[v3] Handle NBCON consoles on KDB

[PATCH v3 2/4] printk: nbcon: Introduce KDB helpers

Posted by Marcos Paulo de Souza 1 month ago

These helpers will be used when calling console->write_atomic on
KDB code in the next patch. It's basically the same implementaion
as nbcon_device_try_acquire, but using NBCON_PORIO_EMERGENCY when
acquiring the context.

For release we need to flush the console, since some messages could be
added before the context was acquired, as KDB emits the messages using
con->{write,write_atomic} instead of storing them on the ring buffer.

Signed-off-by: Marcos Paulo de Souza <mpdesouza@suse.com>
---
 include/linux/console.h |  6 +++++
 kernel/printk/nbcon.c   | 66 +++++++++++++++++++++++++++++++++++++++++++++++++
 2 files changed, 72 insertions(+)

diff --git a/include/linux/console.h b/include/linux/console.h
index 67af483574727c00eea1d5a1eacc994755c92607..b34c5a0b86303e2fb4583fa467d8be43761cf756 100644
--- a/include/linux/console.h
+++ b/include/linux/console.h
@@ -605,6 +605,9 @@ extern bool nbcon_can_proceed(struct nbcon_write_context *wctxt);
 extern bool nbcon_enter_unsafe(struct nbcon_write_context *wctxt);
 extern bool nbcon_exit_unsafe(struct nbcon_write_context *wctxt);
 extern void nbcon_reacquire_nobuf(struct nbcon_write_context *wctxt);
+extern bool nbcon_kdb_try_acquire(struct console *con,
+				  struct nbcon_write_context *wctxt);
+extern void nbcon_kdb_release(struct nbcon_write_context *wctxt);
 
 /*
  * Check if the given console is currently capable and allowed to print
@@ -654,6 +657,9 @@ static inline bool nbcon_can_proceed(struct nbcon_write_context *wctxt) { return
 static inline bool nbcon_enter_unsafe(struct nbcon_write_context *wctxt) { return false; }
 static inline bool nbcon_exit_unsafe(struct nbcon_write_context *wctxt) { return false; }
 static inline void nbcon_reacquire_nobuf(struct nbcon_write_context *wctxt) { }
+static inline bool nbcon_kdb_try_acquire(struct console *con,
+					 struct nbcon_write_context *wctxt) { return false; }
+static inline void nbcon_kdb_release(struct console *con) { }
 static inline bool console_is_usable(struct console *con, short flags,
 				     bool use_atomic) { return false; }
 #endif
diff --git a/kernel/printk/nbcon.c b/kernel/printk/nbcon.c
index 646801813415f0abe40cabf2f28ca9e30664f028..ff218e95a505fd10521c2c4dfb00ad5ec5773953 100644
--- a/kernel/printk/nbcon.c
+++ b/kernel/printk/nbcon.c
@@ -1855,3 +1855,69 @@ void nbcon_device_release(struct console *con)
 	console_srcu_read_unlock(cookie);
 }
 EXPORT_SYMBOL_GPL(nbcon_device_release);
+
+/**
+ * nbcon_kdb_try_acquire - Try to acquire nbcon console, enter unsafe
+ *				section, and initialized nbcon write context
+ * @con:	The nbcon console to acquire
+ * @wctxt:	The nbcon write context to be used on success
+ *
+ * Context:	Under console_srcu_read_lock() for emiting a single kdb message
+ *		using the given con->write_atomic() callback.

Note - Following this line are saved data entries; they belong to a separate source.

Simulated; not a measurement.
{"formula": "Sn2S3", "space_group": "Pnma", "property": "band gap", "method": {"name": "HSE06, without phonons or spin–orbit coupling, but for the values that name the coupling", "program": "dft", "known_error": "In our tests on 150 semiconductors to which it gave 1 to 4 eV, HSE06 missed the measured gap by 0.3 eV on average, and was up to about 1 eV too narrow in ionic ones."}, "notes": ["HSE06's band edges were sought on its k-mesh, at points where the ground state's bands lie at or near their edges, and where its own levels pointed to a narrower gap. So a place that symmetry doesn't fix is usually taken from those bands, and is only rough.", "The change that spin–orbit coupling makes to the gap is from HSE06 made self-consistent with it.", "Coordinates of k are in the reciprocal axes of the conventional cell."], "structure": {"cell": {"a": 8.974, "b": 3.758, "c": 14.083}, "sites": [["Sn", "4c", 0.0213, 0.25, 0.1683], ["Sn", "4c", 0.163, 0.25, 0.5517], ["S", "4c", 0.0199, 0.25, 0.3935], ["S", "4c", 0.1633, 0.25, 0.996], ["S", "4c", 0.2844, 0.25, 0.7122]], "relaxed_in": "r²SCAN+rVV10", "starting_structure": "a measured one from the Crystallography Open Database"}, "values": {"band_gap_eV": 1.24, "gap_type": "indirect", "valence_top_at": "near k = (0.12, 0, 0.12)", "conduction_bottom_at": "zone-boundary point k = (0, 0.5, 0.5)", "least_direct_gap_eV": 1.31, "least_direct_gap_at": "near k = (0.04, 0, 0.42)", "band_gap_with_spin_orbit_eV": 1.24, "least_direct_gap_with_spin_orbit_eV": 1.31}, "measured": ["The measured band gap is 1.1 ± 0.15 eV, at an unstated temperature, by photoemission and inverse photoemission, on a single crystal, taken here to be of the form with space group Pnma (Whittles et al., Chemistry of Materials, 2016).", "A measured gap includes the effects of vibrations and of spin–orbit coupling, which usually narrow it, and an optical one is lower again by the exciton's binding. Where the gap is indirect, a value that isn't said to be direct or indirect may be the lowest direct gap.", "Measured: band gap 1.1 eV.", "Measured: band gap 1.15 eV (powder, optical measurement)."], "ground_state": {"method": "r²SCAN+rVV10", "program": "dft", "energy_above_hull_meV_per_atom": 0, "band_gap_eV": 0.82, "band_gap_with_spin_orbit_eV": 0.82, "magnetic_order": "none"}, "run_times": {"this_property": ["HSE06 single point with band energies (20 atoms, 32 k-points, bands at 4 k-points): 2.8 min on 32 vCPUs (AMD EPYC).", "HSE06 single point with band energies (20 atoms, 10 k-points, bands at 3 k-points): 51 s on 16 vCPUs (AMD EPYC).", "HSE06+SOC single point with band energies (20 atoms, 10 k-points, bands at 3 k-points): 9.2 min on 32 vCPUs (AMD EPYC).", "Together these used 6.6 vCPU-hours."]}}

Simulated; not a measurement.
{"formula": "TlAg2CaF8", "space_group": "P2/m", "property": "plasma frequency and Fermi velocity", "method": {"name": "r²SCAN", "program": "The DFT code and BoltzTraP2 26.3.1", "known_error": "In our tests on 28 metals, its plasma frequencies missed the measured ones by 13% in the median and were mostly too high, most of all in the magnets Fe and FeSn, at 1.7 and 2.6 times the measured."}, "notes": ["BoltzTraP2 interpolated the bands from 927 irreducible k-points. The sums over the Fermi surface are at 300 K, without spin–orbit coupling. The plasma frequency is Drude's, unscreened. All electrons are taken to have one mean free path λ, which isn't calculated. Correlations that make electrons heavier are left out.", "These are the figures of the magnetic order that is given, and can change much with that order.", "The remaining notes are on the crystal's structure and ground state.", "Without a U, r²SCAN can turn an insulating oxide or halide with moments into a metal.", "r²SCAN can give a metal moments that are too large, or that the real one lacks, and can choose the wrong order."], "caution": "The crystal's structure or ground state is in some doubt; see the notes after the results.", "values": {"plasma_frequency_eV": 0.58, "rms_fermi_velocity_1e5_m_per_s": 0.79, "resistivity_times_mean_free_path_1e-16_ohm_m2": 128, "lowest_plasma_frequency_eV": 0.28, "highest_plasma_frequency_eV": 0.9, "resistivity_times_mean_free_path_along_best_axis_1e-16_ohm_m2": 57.1, "resistivity_times_mean_free_path_along_worst_axis_1e-16_ohm_m2": 363, "spin_polarisation_of_current_percent": -100}, "structure": {"cell": {"a": 5.511, "b": 3.977, "c": 7.523, "beta": 93.24}, "sites": [["Tl", "1a", 0, 0, 0], ["Ag", "2n", 0.4994, 0.5, 0.2533], ["Ca", "1c", 0, 0, 0.5], ["F", "2m", 0.2313, 0, 0.25], ["F", "2m", 0.2367, 0, 0.7734], ["F", "2n", 0.2357, 0.5, 0.014], ["F", "2n", 0.2442, 0.5, 0.5122]], "relaxed_in": "r²SCAN", "starting_structure": "a calculated one from the Alexandria database"}, "ground_state": {"method": "r²SCAN", "program": "dft", "energy_above_hull_meV_per_atom": 29, "magnetic_order": "ferromagnetic", "kind_of_order_is_decided_in_this_method": false}, "notes_on_the_results": {"notes": ["The plasma frequency is 0.90 eV along c, 0.32 along b and 0.28 normal to the bc plane, with a root mean square of 0.58.", "The resistivity times λ is 57.1 × 10⁻¹⁶ Ω m² along c, 321 along b and 363 normal to the bc plane, with a harmonic mean of 128.", "The mean plasma frequency is 0.00 eV for the majority spin and 0.58 eV for the minority spin, which add in squares. In these sums the two spins have 0.00 and 0.28 states per eV and atom. With one relaxation time, the current's spin polarisation is 100%, in favour of the minority spin.", "The remaining notes are on the crystal's structure and ground state.", "The magnetic order is undecided, since the lowest states are too close to rank with confidence.", "The ground state's Fermi level lies about 0.2 eV above a gap of about 0.3 eV, with 1 electron between them for every 12 atoms, and about 0.2 eV below a gap of about 1.0 eV, with 1 hole between them for every 12 atoms."]}, "run_times": {"this_property": ["r²SCAN single point with band energies, 6 runs (12 atoms, 640 k-points, spin-polarised): from 13 s (bands at 126 k-points) to 54 s (bands at 320 k-points) on 16 vCPUs, summing to 3.6 min.", "BoltzTraP2, band interpolation and Boltzmann transport, 3 runs (12 atoms, 2 bands): from 2 s (126 irreducible k-points) to 4 s (927 irreducible k-points) on 4 vCPUs (AMD EPYC), summing to 8 s.", "Together these used 58 vCPU-minutes."]}}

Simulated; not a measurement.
{"formula": "ScAl2", "space_group": "Fd-3m", "property": "optical response and colour of a metal", "method": {"name": "r²SCAN", "program": "dft", "known_error": "In our tests on 21 metals, its reflectance near 633 nm missed the measured one by 4 percentage points in the median, but by 19 to 28 in copper, TiN and AuAl₂, and in an earlier test by 38 in VN."}, "notes": ["The spectrum is that of independent particles, without local fields or spin–orbit coupling. The free electrons' damping isn't calculated, but taken as 0.1 eV. The transitions between bands are smeared by 0.1 eV, and their lifetimes, which would smooth peaks and dips, are left out.", "A reflectance is a flat surface's at normal incidence, and the colour is that of its mirror reflection in daylight. They and ε are means over polarisations. The film is free-standing and has that mean ε, and the sunlight is AM1.5G. The sphere is far smaller than the wavelength, and a value for a range is a mean over photon energy.", "The lowest plasmon is taken as the first energy at which ε₁ rises through zero with an ε₂ under 2, or under 5 if that zero is sharp. The strongest peak of energy loss can lie far higher. Over 8 eV ε₁ often grazes zero, so the plasmon can be many eV wide, and another zero could have counted. Its energy hasn't been tested against measurement."], "caution": "The crystal's structure or ground state is in some doubt; see the notes after the results.", "structure": {"origin_choice": 2, "cell": {"a": 7.556}, "sites": [["Sc", "8a", 0.125, 0.125, 0.125], ["Al", "16d", 0.5, 0.5, 0.5]], "relaxed_in": "r²SCAN", "starting_structure": "a calculated one from the Materials Project"}, "values": {"unscreened_plasma_energy_of_free_electrons_eV": 4.17, "lowest_plasmon_eV": 15.14, "interband_onset_eV": null, "reflectance_percent": {"450 nm": 55, "550 nm": 64, "633 nm": 66, "650 nm": 64}, "permittivity_at_633_nm": {"ε1": -3.4, "ε2": 41}, "interband_ε2": {"0.5 eV": 49, "0.75 eV": 20, "1 eV": 21, "1.25 eV": 27, "1.5 eV": 34, "2 eV": 39, "3 eV": 13, "5 eV": 9.6}, "plasmonic_quality_−ε1/ε2_at_633_nm": 0.08, "colour_CIELAB": {"L*": 84, "a*": -2, "b*": 8, "C*": 8}, "sunlight_absorbed_by_an_opaque_piece_percent": 40, "daylight_through_a_10_nm_film_percent": 16, "absorption_of_a_small_sphere_in_water_um2_per_um3": {"400 to 700 nm": 14, "700 to 1350 nm": 3.7}, "mean_interband_ε2_from_800_to_2500_nm": 27}, "ground_state": {"method": "r²SCAN", "program": "dft", "energy_above_hull_meV_per_atom": 0, "magnetic_order": "none"}, "notes_on_the_results": {"notes": ["The mean ε₁ first rises through zero at 0.85 eV, but with an ε₂ of 22 that is too damped to count as a plasmon. The lowest zero that is sharp, or has little loss, is the plasmon at 15.14 eV.", "Up to 8 eV, the mean ε₂ of the transitions between bands has local peaks of 40 at 1.9 eV and 17 at 3.7 eV. It is already over 1 at 0.3 eV, the lowest energy that is looked at, so no onset is given. A clear window, in which it stays under 1 just above the plasmon, is looked for only where the plasmon lies under 5 eV.", "Between 0.5 and 5 eV, a small sphere of it in water absorbs with its most prominent peak at 3.24 eV, where its cross-section for each volume is 26 μm² per μm³ and ε is 0.02 + 13i. By 5 eV that cross-section has risen further, to 54. The sphere's plasmon needs ε₁ near −3.5 and a small ε₂.", "The remaining notes are on the crystal's structure and ground state.", "Learned potentials relaxed some other structures of this formula and put them higher, and DFT didn't calculate them, so one may still be lower."]}, "run_times": {"this_property": ["r²SCAN single point with independent-particle optics (6 atoms, 8×8×8 k-mesh, 43 empty bands): 41 s on 4 vCPUs (AMD EPYC)."]}}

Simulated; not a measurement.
{"material": "P2₁/c Pt₅Se₄(001) on I4₁/a ZrGeO₄(001)", "family": "metals on semiconductors and insulators", "design": {"substrate": "ZrGeO4", "film": "Pt5Se4", "fit": 1}, "method": "One abrupt interface between two stoichiometric slabs in vacuum, at 0 K, with the film strained to the substrate. Indices are on the axes of each space group's standard setting. Each crystal was relaxed beforehand in r²SCAN+rVV10 in VASP. The learned potential PET-MAD ranked its faces and endings, and with D3 chose the arrangement, and but for magnetic metals and some other magnets set the film's thinning and inner displacements and each slab's far face, which DFT holds as they are. r²SCAN+rVV10 in our DFT code (PAW, 480 eV, dipole correction) relaxed up to 6 Å on each side of the interface, and the same atoms of each slab alone, for up to three pairs of endings. The values are those of the pair with the highest work of separation less the cost of its two cuts, which is the potential's less what the bare slabs gain in DFT. Band edges are those of the unstrained bulk crystals in HSE06, plus any spin–orbit shift from r²SCAN in VASP, lined up by the atoms' potentials in each slab's middle, and followed to the interface along any field there.", "check_against_measurements": {"summary": "The barriers were compared with published measurements on 249 pairs, whatever face was measured and with a pair's two barriers related by its measured gap, and were 0.45 eV off for electrons and 0.53 for holes (root mean square), with the largest misses on wide gaps. Their differences between two substrates under one metal beat predicting none, though for electrons only narrowly without the gaps of over 5 eV, but those between two metals on one substrate didn't: they were 0.44 eV off against 0.38, though 70% of those measured at 0.2 eV or more had the right sign. The works were compared with those of 62 pairs, mostly from liquid drops on ceramics or glass and then raised by 28% (the median by which the solid metals' calculated surface energies exceed their liquids' measured surface tensions), and were 0.76 J/m² too high on average, most of all on nitrides, SiC and diamond, and their differences were worse than predicting none (1.04 against 0.54 J/m²). The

Can be called
+ *		only when the console is usable at the moment.
+ *
+ * Return:	True if the console was acquired. False otherwise.
+ *
+ * kdb emits messages on consoles registered for printk() without
+ * storing them into the ring buffer. It has to acquire the console
+ * ownerhip so that it could call con->write_atomic() callback a safe way.
+ *
+ * This function acquires the nbcon console using priority NBCON_PRIO_EMERGENCY
+ * and marks it unsafe for handover/takeover.
+ */
+bool nbcon_kdb_try_acquire(struct console *con,
+			   struct nbcon_write_context *wctxt)
+{
+	struct nbcon_context *ctxt = &ACCESS_PRIVATE(wctxt, ctxt);
+
+	memset(ctxt, 0, sizeof(*ctxt));
+	ctxt->console = con;
+	ctxt->prio    = NBCON_PRIO_EMERGENCY;
+
+	if (!nbcon_context_try_acquire(ctxt, false))
+		return false;
+
+	if (!nbcon_context_enter_unsafe(ctxt))
+		return false;
+
+	return true;
+}
+
+/**
+ * nbcon_kdb_release - Exit unsafe section and release the nbcon console
+ *
+ * @wctxt:	The nbcon write context initialized by a successful
+ *		nbcon_kdb_try_acquire()
+ *
+ * Context:	Under console_srcu_read_lock() for emiting a single kdb message
+ *		using the given con->write_atomic() callback. Can be called
+ *		only when the console is usable at the moment.
+ */
+void nbcon_kdb_release(struct nbcon_write_context *wctxt)
+{
+	struct nbcon_context *ctxt = &ACCESS_PRIVATE(wctxt, ctxt);
+
+	if (!nbcon_context_exit_unsafe(ctxt))
+		return;
+
+	nbcon_context_release(ctxt);
+
+	/*
+	 * Flush any new printk() messages added when the console was blocked.
+	 * Only the console used by the given write context was	blocked.
+	 * The console was locked only when the write_atomic() callback
+	 * was usable.
+	 */
+	__nbcon_atomic_flush_pending_con(ctxt->console,
+					 prb_next_reserve_seq(prb), false);
+}

-- 
2.50.0

Re: [PATCH v3 2/4] printk: nbcon: Introduce KDB helpers

Posted by Petr Mladek 3 weeks, 6 days ago

On Tue 2025-09-02 15:33:53, Marcos Paulo de Souza wrote:
> These helpers will be used when calling console->write_atomic on
> KDB code in the next patch. It's basically the same implementaion
> as nbcon_device_try_acquire, but using NBCON_PORIO_EMERGENCY when
> acquiring the context.
> 
> For release we need to flush the console, since some messages could be
> added before the context was acquired, as KDB emits the messages using
> con->{write,write_atomic} instead of storing them on the ring buffer.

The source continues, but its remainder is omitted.